PUBLISHED : Saturday, 28 July, 2007, 12:00am
UPDATED : Saturday, 28 July, 2007, 12:00am

How can children be taught to be more accepting?

Baptist University has conducted a survey on overweight children and their relationships with friends ('Youngsters are avoiding fat children as pals', July 21).

According to the survey, most fat students find it difficult to make friends. Children are influenced by adults, many of whom think that being fat is not good. Some young people might think that fat people are not as clever as them, that they are slower and that they will be troublesome. Such views are prejudiced.

To help students we have to focus on the problems and the reasons for them. We have to think of ways of correcting these attitudes.

The strategy that should be employed is for us to help young people accept others.

We must teach them to accept other people, so they will then be accepted themselves.

It is good to learn from games. Games can evoke strong feelings from students and they can remember the lessons learned from such activities.

Games that could help in the learning process could be designed by schools and youth centres. Hopefully, young people can learn to appreciate their fellow students and co-operate with them.

For example, in a game they might be required to reach a destination by a complex route and find that they can only achieve their aim by working with other pupils, including those who are overweight.

There should be time for debriefing and sharing after these games so that children are not just playing, but learning from their experience.

Children must learn to respect others and accept their weaknesses, and this could be achieved by schools holding talks and workshops.

However, the best form of education will come from parents and teachers leading by example. Their behaviour directly affects children.

Parents and teachers must change their attitudes towards children who are fat, so that other children will likewise change.

Children look up to adults, so I urge adults to accept their responsibilities as role models.

Esther Chan, Tsuen Wan

Should we preserve the King of Kowloon's graffiti?

Once again, we have an example of members of the public only appreciating an artist's work after he has passed away.

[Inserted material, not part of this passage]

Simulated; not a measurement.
{"step": "cyclo[CH2CH2CHCHCH]* → CpH* + H*", "abbreviations": {"CpH": "cyclopentadiene, C5H6"}, "face": "ε-TaN(10-11)", "about": "Part of a network of reactions for the thermal atomic layer deposition of TaN on itself. The slab was cut from the crystal at rev-vdW-DF2's lattice (a = 5.210, c = 2.913 Å), and is 9.2 Å thick, with its lowest 58% of atoms held and N outermost. In rev-vdW-DF2 it had the lowest surface energy of 12 endings with the film's own formula, of 4 low-index faces that aren't polar, each in its smallest cell. In rev-vdW-DF2's tests of this slab with Cl, CO and an adatom, a finer k-mesh than the energies' moved an energy of adsorption by up to 0.02 eV (0.7%), a wider cell (where the site was the same) by 0.006 eV (0.3%), and more held layers by 0.03 eV (1.1%), where the percentages are of those energies' mean size. Vibrations are taken on a rigid slab, so by the reduced mass the stretch of a bond to one of its N, other than H's, can be a quarter or more too low. The film is taken to be this form of the crystal, though it may grow in another, or be amorphous.", "method": "Plane-wave PAW DFT in our DFT code. rev-vdW-DF2 made the structures and vibrations, from starts that learned potentials proposed, and r²SCAN+rVV10, optB88-vdW and RPBE are single points on those structures. optB88-vdW is close kin to rev-vdW-DF2, so their agreement shows little, and RPBE has no dispersion, so it binds large fragments too weakly. A star marks what is adsorbed. Each fragment is alone in its cell on a clean face, where a film that grows is crowded and rough. Energies are electronic, with no zero-point energy unless they say so. The slab is Ta48N48, with its lowest 56 atoms held, in a cell of 1.12 nm² by 25 Å, with a dipole correction. Its k-mesh is 2×2 shifted for structures and 3×3 shifted for energies, which are extrapolated from a Gaussian smearing of 0.2 eV. Each energy had a search for lower electronic states. rev-vdW-DF2's also tested for a magnet, and the other methods have spin only where it found one. Reactants and products are each at their lowest found, and apart, from runs that aren't among those timed here. Atoms count as bonded within 1.22 times the sum of their covalent radii plus 0.1 Å, and hollows of different stacking aren't told apart.", "search": "The learned potential PET-MAD began 18 scans and 40 guesses with the bonds half made, and refined the lowest, which it also tried at 24 other places. Another learned potential climbed from 32 copies of the lowest tops. DFT tried 3 of the lowest paths, and a lower one may exist. Moves between sites and conformers are taken to be faster than the step. One calculator jumped between all these structures, which is the likely cause of any warning on its trajectory's energy.", "known_errors": ["Against 15 barriers of small molecules on Ru, Rh, Ir and NiAl, derived from measurements (three are those of functionals that match molecular beams, one of them RPBE), the mean absolute error was 0.41 eV (46% of the mean size) in rev-vdW-DF2, 0.50 (55%) in r²SCAN+rVV10, 0.35 (39%) in optB88-vdW and 0.16 (18%) in RPBE. On average rev-vdW-DF2 put the 7 from the gas 0.56 eV (77%) too low, the 5 splittings on the surface 0.29 eV (31%) too low and the 3 recombinations 0.28 eV (22%) too high. In rev-vdW-DF2, 29 differences between them of over 0.2 eV (0.87 on average) were 58% off, and 86% had the right sign. So rev-vdW-DF2 missed our pass mark (0.2 eV and 25%, with differences under 50% off and 85% right in sign). RPBE met it. Trends between faces are barely tested. No measured case had a halogen, a precursor or a large ligand, or was on Mo or a silicide.", "A random 162 steps were searched again on PET-MAD alone, about three times as hard and from another seed. In rev-vdW-DF2 its top was over 0.1 eV lower (about 14% of a typical barrier) in 24, and that much higher in 11. Only 10 of the lower ones were converged saddles that lead to the products, and those were at most 0.5 eV lower.", "As a test of the program alone, VASP made r²SCAN+rVV10 single points on the same structures for 83 steps of smaller fragments without spin. Its barriers differed from our DFT code's by a mean 0.003 eV (0.5% of their mean size), and by at most 0.01."], "outcome": "The top is a saddle that was converged on DFT's forces, with a negative curvature along its mode. DFT relaxations from its two sides gave the structures before and after it.", "top_above_the_reactants_eV": {"rev-vdW-DF2": 0.81, "r²SCAN+rVV10": 0.92, "optB88-vdW": 0.81, "RPBE": 0.84, "range": "0.11 eV, 13% of their mean size (0.11 eV without RPBE)"}, "reaction_energy_eV": {"rev-vdW-DF2": -0.82, "r²SCAN+rVV10": -0.87, "optB88-vdW": -0.77, "RPBE": -0.58, "range": "0.29 eV, 38% of their mean size (0.10 eV without RPBE)", "signs": "agree"}, "rates": {"about": "By transition-state theory, at kT/h over the highest in free energy of the top and the two sides, with no tunnelling, diffusion or count of equivalent paths. Where two fragments meet, a constant is per site, and is to be multiplied by both coverages. The adsorbate's atoms vibrate harmonically on a rigid slab, with imaginary modes and those under 50 cm⁻¹ raised to that, which understates the entropy of what is loosely bound.", "°C": [200, 300, 400], "forward": {"rev-vdW-DF2_zero_point_change_to_the_top_eV": -0.1, "rev-vdW-DF2_prefactor_over_the_top_at_300_°C_per_s": "2.1e+13", "log10_rate_constant_per_s": {"rev-vdW-DF2": [5.6, 7.0, 8.0], "r²SCAN+rVV10": [4.5, 6.1, 7.2], "optB88-vdW": [5.6, 7.0, 8.0], "RPBE": [5.3, 6.8, 7.8], "range": [1.1, 0.9, 0.8], "range_without_RPBE": [1.1, 0.9, 0.8]}}, "backward": {"rev-vdW-DF2_zero_point_change_to_the_top_eV": 0.02, "rev-vdW-DF2_prefactor_over_the_top_at_300_°C_per_s": "5.6e+13", "log10_rate_constant_per_s": {"rev-vdW-DF2": [-3.9, -0.8, 1.5], "r²SCAN+rVV10": [-5.6, -2.1, 0.3], "optB88-vdW": [-3.4, -0.3, 1.8], "RPBE": [-1.7, 1.1, 3.0], "range": [3.9, 3.2, 2.7], "range_without_RPBE": [2.2, 1.8, 1.5]}}}, "in_rev-vdW-DF2": {"apart": {"cyclo[CH2CH2CHCHCH]*": "C to 2 Ta; C to 1 Ta (×2); H to 1 Ta", "CpH*": "C to 2 Ta; C to 3 Ta; H to 1 Ta; C to 1 Ta (×2)", "H*": "H to 2 Ta"}, "along_the_path": {"before": {"eV_against_the_top_on_the_structures_mesh": -0.13, "parting_C5–H6_Å": 1.19, "bonded": "C to 1 Ta (×3); H to 1 Ta"}, "top": {"eV_against_the_top_on_the_structures_mesh": 0.0, "parting_C5–H6_Å": 1.6, "bonded": "C to 1 Ta (×3); H to 2 Ta"}, "after": {"eV_against_the_top_on_the_structures_mesh": -0.06, "parting_C5–H6_Å": 2.08, "bonded": "C to 1 Ta (×2); H to 2 Ta"}}, "at_the_top": {"bonds_to_the_slab_Å": {"C3–Ta(s)": [2.35], "C5–Ta(s)": [2.64], "H6–Ta(s)": [1.92, 2.09], "C11–Ta(s)": [2.67]}, "own_bonds_Å": {"C1–C3": 1.43, "C3–C5": 1.43, "C5–C8": 1.51, "C1–C11": 1.4, "C8–C11": 1.51}, "bader_charge_e": -0.54, "bader_charges_e": {"C1": -0.06, "C3": -0.24, "C5": -0.07, "C8": 0.03, "C11": -0.21}, "work_function_eV": {"clean": 4.28, "with_it": 3.62}, "d_band_centre_of_the_bonded_atoms_when_clean_eV": 0.94, "largest_move_of_a_slab_atom_Å": 0.12, "wavenumbers_cm-1": "561i 94 114 127 163 257 327 470 584 681 704 729 806 843 880 918 951 955 1013 1022 1047 1075 1125 1230 1245 1317 1350 1403 1417 1520 2866 2986 3059 3103 3121 3158", "structure_Å": "C1 0.00 0.00 1.72; H2 -0.98 0.47 1.62; C3 1.23 0.72 1.87; H4 1.33 1.78 2.11; C5 2.28 -0.26 1.91; H6 2.67 -0.63 0.40; H7 3.30 -0.02 2.22; C8 1.64 -1.60 2.20; H9 1.61 -1.72 3.30; H10 2.19 -2.46 1.79; C11 0.23 -1.38 1.70; H12 -0.58 -2.10 1.89; Ta(s) 1.68 0.77 -0.45; Ta(s) 2.96 -1.86 -1.26; Ta(s) -0.55 -1.85 -0.81"}}, "doubts": ["Some of these results are doubtful; see the notes after them."], "notes_on_the_results": {"doubts": ["The minimum just after the top is shallow, and lies 1.55 eV above the products apart. The way on from there wasn't followed, so the barrier may be too low."]}, "run_times": ["a search for a fragment's poses with the learned potential PET-MAD (108 atoms): 545 s on 16 vCPUs (AMD EPYC).", "a search for a step's saddles with the learned potential PET-MAD (108 atoms): 2,859 s on 16 vCPUs (Intel Xeon).", "rev-vdW-DF2 search for a saddle and its ends in our DFT code, with the learned potential PET-MAD choosing the steps, 2 runs (108 atoms): 599 to 2,127 s each on 16 vCPUs (AMD EPYC, Intel Xeon).", "rev-vdW-DF2 relaxation of a slab in our DFT code (96 atoms): 72 s on 16 vCPUs (AMD EPYC).", "rev-vdW-DF2 single point on a slab in our DFT code, with a search for lower electronic states, 3 runs (96 to 108 atoms): 51 to 1,231 s each on 16 vCPUs (Intel Xeon).", "r²SCAN+rVV10 single point on a slab in our DFT code, with a search for lower electronic states, 2 runs (96 to 108 atoms): 514 to 612 s each on 16 vCPUs (Intel Xeon).", "optB88-vdW single point on a slab in our DFT code, with a search for lower electronic states, 2 runs (96 to 108 atoms): 78 to 239 s each on 16 vCPUs (AMD EPYC, Intel Xeon).", "RPBE single point on a slab in our DFT code, with a search for lower electronic states, 2 runs (96 to 108 atoms): 69 to 153 s each on 16 vCPUs (Intel Xeon).", "searches for saddles and their ends with a learned potential, and not DFT (108 atoms): 28 s on one shared H100.", "rev-vdW-DF2 force constants of an adsorbate by finite differences in our DFT code, 2 runs (108 atoms): 2,768 to 5,823 s each on 16 vCPUs (Intel Xeon)."]}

People become concerned when artefacts connected to their collective memories are endangered and people think they are going to fade away.

However, how many of them are really aware of such a collective memory, except when something like this happens - in this case Tsang Tsou-choi's death?

I think we take these collective memories for granted, without proactively trying to preserve them.

Having said that, I would like to see the few remaining works of this artist that can still be found in public areas preserved.

This is not because his works were displayed at the Venice Bienniale exhibition, but because they form a part of Hong Kong's street scenes that are more or less lost now.

His writings, together with the small bakeries, family-run stores and outdoor barber shops, formed my childhood memories.

His calligraphy may not have high artistic value, but his works are definitely a more welcoming city street scene than the numerous unimaginative, commercially-driven advertising hoardings.

Franco Pang, Kwai Fong

As always, preservation should come before expansion.

This graffiti holds sentimental value for many Hong Kong residents and people who lived here in the past. There are a number of issues to be considered when deciding whether or not Tsang Tsou-choi's graffiti should be erased.

Hong Kong's need to develop would be a major reason for removing the graffiti. However, while Hong Kong must grow, there is an argument in favour of expanding and preserving what we have.

If the graffiti is erased completely, we will be erasing a part of Hong Kong and a part of ourselves.

Tsang's legacy is not just about a piece of art. When we look at what he did, it reminds us to be bold and express ourselves, and it encourages us to smile at yesterday, embrace today and be hopeful about tomorrow.

It teaches us to do what we think is right and to have no regrets.

The charcoal that stands on these walls stands as a reminder to all of us from the King of Kowloon.

Daryl Tong, North Point

Are guidelines needed for work in hot weather?

A 50-year-old worker collapsed while clearing kites and weeds from trees in Clear Water Bay country park in very hot weather ('Unions seek to protect workers from heatstroke', July 26).

This case illustrates that there are insufficient guidelines laid down in Hong Kong to protect workers when temperatures are high.

It should make us more aware of the need to ensure the safety of workers who are working in this heat. I think few employers in the city think about this.

Many of them do not allow their workers to take a break when the sun is at its fiercest, at noon. It is inhumane to exploit workers. Employers have a responsibility to look after their employees.

If clear guidelines are laid down, this will enable employers and workers to take the necessary precautions to reduce the incidence of accidents caused by the high temperatures at construction sites and in country parks.

Chow Kar-yun, Kwun Tong

What did you think of the 2007 Hong Kong Book Fair?

The book fair is a good promotion opportunity for booksellers.

It is also good for members of the public because it exposes them to many different kinds of books.

However, I would like to see more mainland publishers being introduced at next year's fair.

Since the handover, there has been a greater interaction (and merging) between culture in Hong Kong and on the mainland.

Hong Kong people are having to deal with simplified Chinese texts more frequently. Moreover, these simplified Chinese books are usually cheaper than other books with the same content.

The simplified Chinese book market has great potential in Hong Kong. Therefore, I think it would be a good idea to introduce more mainland publishers next year.